• PROBLEM TO WORK ON
Answer these questions from the text on std::unary_function and std::binary_function.
(a) What are both classes designed for, and what do they not contain?
(b) How many common ways of preventing the undefined behavior are mentioned, and what are they?
(c) Which kind of destructors does the text say the two classes should be given?

• PASSAGE SHOWN
The classes std::unary_function and std::binary_function are both designed to be inherited from but contain no virtual functions. This makes it too easy for a novice programmer to write code like binary_function<int, int, int> *p = new plus<int>; delete p;

There are two common ways to prevent this source of undefined behavior: give the base class a public virtual destructor, or give it a protected nonvirtual destructor. Since unary_function and binary_function have no other virtual functions, (note in particular the absence of an operator()() ), it would cost too much to give them public virtual destructors. Therefore, they should be given protected nonvirtual destructors.

• MATERIAL PROVIDED
Values estimated by a neural network for known or invented materials (not simulated directly).

formula & symmetry & case & method & remark & transition level above valence band (0/-1) [eV] \\
\hline
rhombohedral CuAlO2 & R-3m, rhombohedral & N_O center & ML-HSE06 & further charges may be stable & 0.68 \\
Zn3ZrS5 & Cm & N on S's site & ML-r2SCAN+rVV10 with HSE06 band edges & further charges may be stable & 0.05 \\
rhombohedral La3ZnCoS7 & R3m, rhombohedral & Co_Zn center & ML-DD-RSH-CAM & further charges may be stable & 1.82 \\
columbite-type ZnV2O6 & - & Va_V center & ML-r2SCAN with HSE06 band edges & further charges may be stable & 1.86 \\
monoclinic ordered AgScTe0.5S1.5 & C2, monoclinic & Te_Sc center & ML-HSE06 & further charges may be stable & 0.98 \\
tetragonal AgCd2AlTe4 & I-42m, tetragonal & Na_Cd center & ML-r2SCAN+rVV10 with HSE06 band edges & further charges may be stable & 0.08 \\
monoclinic Cs2La2PaSe6 & C2/m, monoclinic & Ir_Se center & ML-DD-RSH-CAM & further charges may be stable & 2.17 \\
tetragonal ordered In0.5Al0.5N & I-42d, tetragonal & Zn_In center & ML-r2SCAN with HSE06 band edges & further charges may be stable & 0.74 \\
monoclinic ordered Na0.5Li0.5YC & Cm, monoclinic & B_C center & ML-HSE06 & further charges may be stable & 0.65 \\
monoclinic Nb2O5 & P21/m, monoclinic & Va_Nb center & ML-HSE06 & further charges may be stable & 1.71 \\
Cd3TeS2 & Fdd2 & N on Te's site & ML-HSE06 & further charges may be stable & 0.14 \\
Ba3Al2F12 & Pnnm & O on F's site & ML-HSE06 & further charges may be stable & 3.35 \\
orthorhombic Al2Mo3O12 & Pbcn, orthorhombic & Fe_Al center & ML-r2SCAN with HSE06 band edges & further charges may be stable & 4.04 \\
monoclinic Ca3Ga2N4 & C2/c, monoclinic & Si_N center & ML-HSE06 & further charges may be stable & 1.49 \\
Al2O3 & C2/m & Mg on Al's site & ML-HSE06 & further charges may be stable & 0.62 \\
monoclinic YOF & P21/c, monoclinic & C_O center & ML-HSE06 & further charges may be stable & 3.63 \\
Cu2CdSnS4 & I-42m & W on Cd's site & ML-r2SCAN+rVV10 with HSE06 band edges & further charges may be stable & 1.26 \\
monoclinic LiSnCO3 & P21/c, monoclinic & N_O center & ML-DD-RSH-CAM & further charges may be stable & 1.45 \\
orthorhombic TlO(OH) & Pnma, orthorhombic & B_H center & ML-HSE06 & further charges may be stable & 1.79 \\
orthorhombic SrYScTe4 & Pnma, orthorhombic & Co_Sc center & ML-r2SCAN+rVV10 with HSE06 band edges & further charges may be stable & 0.22 \\
HgPbP14 & Pnma & C on P's site & ML-HSE06 & further charges may be stable & 0.57 \\
tetragonal YAgTe2O8 & I-4, tetragonal & Y_Te center & ML-DD-RSH-CAM & further charges may be stable & 1.71 \\
monoclinic SrHfMn3As6O15 & P21/c, monoclinic & As_i center & ML-DD-RSH-CAM & further charges may be stable & 3.50 \\
Ca4Ga2O7 & P21/c & P on O's site & ML-HSE06 & further charges may be stable & 2.72 \\
monoclinic HgCa2Se3 & Cc, monoclinic & Li_Hg center & ML-r2SCAN+rVV10 with HSE06 band edges & further charges may be stable & 0.51 \\
monoclinic ordered ZnGeAs1.5P0.5 & C2, monoclinic & Al_Ge center & ML-HSE06 & further charges may be stable & 0.02 \\
monoclinic ZnInSnAs3 & Cm, monoclinic & Zn_In center & ML-HSE06 & further charges may be stable & 0.02 \\
HfO2 & Pnma & Br on O's site & ML-r2SCAN with HSE06 band edges & further charges may be stable & 4.95 \\
Cd2Si2AsP3 & C2 & Cr on Cd's site & ML-r2SCAN with HSE06 band edges & further charges may be stable & 1.49 \\
orthorhombic GaVO4 & Cmcm, orthorhombic & Mg_Ga center & ML-DD-RSH-CAM & further charges may be stable & 1.52 \\
Nb2Ir2GaSb & I-42d & C on Sb's site & ML-r2SCAN with HSE06 band edges & further charges may be stable & 0.31 \\
orthorhombic Hg2BeTe3 & Cmc21, orthorhombic & Li_Hg center & ML-r2SCAN+rVV10 with HSE06 band edges & further charges may be stable & 0.00 \\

• EXPECTED ANSWER
(a) Both are designed to be inherited from, and they contain no virtual functions.
(b) Two: give the base class a public virtual destructor, or give it a protected nonvirtual destructor.
(c) They should be given protected nonvirtual destructors.